Taste and aroma are objective in that you can test an individual for their JND {just noticeable difference: ie measure how much of a compound needs to be present for them o ‘just notice it’ in a statistically reliable amount.
This is typically done in triad testing where you have a trio of samples, one or two adulterated with the compound in question. The ‘tester’ needs to identify the adulterated examples a specific proportion of times to be rated as having a JND for that compound. Since it usually takes more than 3 trials to establish this, and it needs to be done at least for the specific compounds a tester needs to consider, it is time-consuming, incredibly tedious.
It is something one does when one has a lot of time on their hands, and belongs to a nerd wine-tasting group. If you did not have a light box to rate the colors of wines in one order, check smells in another, taste in yet a third, and finally enjoy the glass as a whole is a 4th order, you have no idea. Half our time was spent on statistics. And the other half was spent trying to figure out which was which on your cscore sheets. The wine tasting itself was unimportant.
That’s what happens when one tastes with several engineers from the aerospace industry at a time when one did not have a girlfriend in college.
But here is the point, this rigorous methodology has specific results. Like order of placement had a strong statistical effect on ranking. If we had 8 zinfandels, and 7 were high alcohol a lower alcohol example scored higher when tasted after the high alcohol ones and lower before. The descriptors changed. And there was no way for our methods to untangle our bias. What wound up happening was we put the bottles out in bags and just grabbed what we liked to go with our sandwiches or pizza. And the empty bottle test yielded another set of results.
Technical, objective tasting is great for winemakers. They need to be able to ID the various compounds in their wines. beers, booze for stability reasons at least. They need the sensory input and lab results both.
On the other hand, the empty bottle test relies on nothing but your subjective tastes but it also yields more info on pleasure than anything.

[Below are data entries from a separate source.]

[detailed balance with unit sticking on optB88-vdW//rev-vdW-DF2] AlH2Cp adsorbed on Al-terminated RuAl(100) (remark: the same calculation in rev-vdW-DF2 missed its lab check on binding energies): log10 of the desorption rate constant in s⁻¹ (200 °C) = -7.6, log10 of the desorption rate constant in s⁻¹ (300 °C) = -3.1, log10 of the desorption rate constant in s⁻¹ (400 °C) = 0.0
[detailed balance with unit sticking on optB88-vdW//rev-vdW-DF2] C₆H₆ adsorbed on the Mo/N-terminated (001) surface of β-Mo₂N (remark: the same calculation in rev-vdW-DF2 missed its lab check on binding energies): log10 of the desorption rate constant in s⁻¹ (200 °C) = -9.5, log10 of the desorption rate constant in s⁻¹ (300 °C) = -4.8, log10 of the desorption rate constant in s⁻¹ (400 °C) = -1.6
[detailed balance with unit sticking on optB88-vdW//rev-vdW-DF2] BH₃ on W(110) (remark: the same calculation in rev-vdW-DF2 missed its lab check on binding energies): log10 of the desorption rate constant in s⁻¹ (200 °C) = -14.3, log10 of the desorption rate constant in s⁻¹ (300 °C) = -8.8, log10 of the desorption rate constant in s⁻¹ (400 °C) = -5.0
[detailed balance with unit sticking on rev-vdW-DF2] SiBr₃CH₃ adsorbate on Mo₃Si(110), Si-terminated (remark: this method missed its lab check on binding energies; an adsorbed state has a lower form, perhaps behind a barrier): log10 of the desorption rate constant in s⁻¹ (200 °C) = 10.5, log10 of the desorption rate constant in s⁻¹ (300 °C) = 11.5, log10 of the desorption rate constant in s⁻¹ (400 °C) = 12.2
[detailed balance with unit sticking on RPBE//rev-vdW-DF2] MoOF₂ on Mo(111) (remark: the same calculation in rev-vdW-DF2 missed its lab check on binding energies): log10 of the desorption rate constant in s⁻¹ (200 °C) = -29.6, log10 of the desorption rate constant in s⁻¹ (300 °C) = -21.2, log10 of the desorption rate constant in s⁻¹ (400 °C) = -15.3
[detailed balance with unit sticking on r²SCAN+rVV10//rev-vdW-DF2] SiF₄ on Si-terminated hexagonal MoSi₂(10-11) (remark: the same calculation in rev-vdW-DF2 missed its lab check on binding energies): log10 of the desorption rate constant in s⁻¹ (200 °C) = 12.6, log10 of the desorption rate constant in s⁻¹ (300 °C) = 12.8, log10 of the desorption rate constant in s⁻¹ (400 °C) = 13.0
[detailed balance with unit sticking on rev-vdW-DF2] TiBr4 adsorbed on Al-terminated γ-TiAl(110) (remark: this method missed its lab check on binding energies): log10 of the desorption rate constant in s⁻¹ (200 °C) = -7.3, log10 of the desorption rate constant in s⁻¹ (300 °C) = -3.0, log10 of the desorption rate constant in s⁻¹ (400 °C) = -0.1
[detailed balance with unit sticking on rev-vdW-DF2] dmbd adsorbed on Ru(0001), dmbd: 2,3-dimethylbutadiene (remark: this method missed its lab check on binding energies): log10 of the desorption rate constant in s⁻¹ (200 °C) = -9.0, log10 of the desorption rate constant in s⁻¹ (300 °C) = -4.2, log10 of the desorption rate constant in s⁻¹ (400 °C) = -0.8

I mean we can look at a steak and measure how even its color is from top to bottom when sliced. I am sure that sous vide will win and char-grilled will fare poorly. But I love the feel of the char {char, not sear} and if MOST of the steak is medium rare, a little well-done ring is a small price to pay for the char flavor. In my opinion. You are entitled to your obviously wrong opinion. I am nothing if not magnanimous.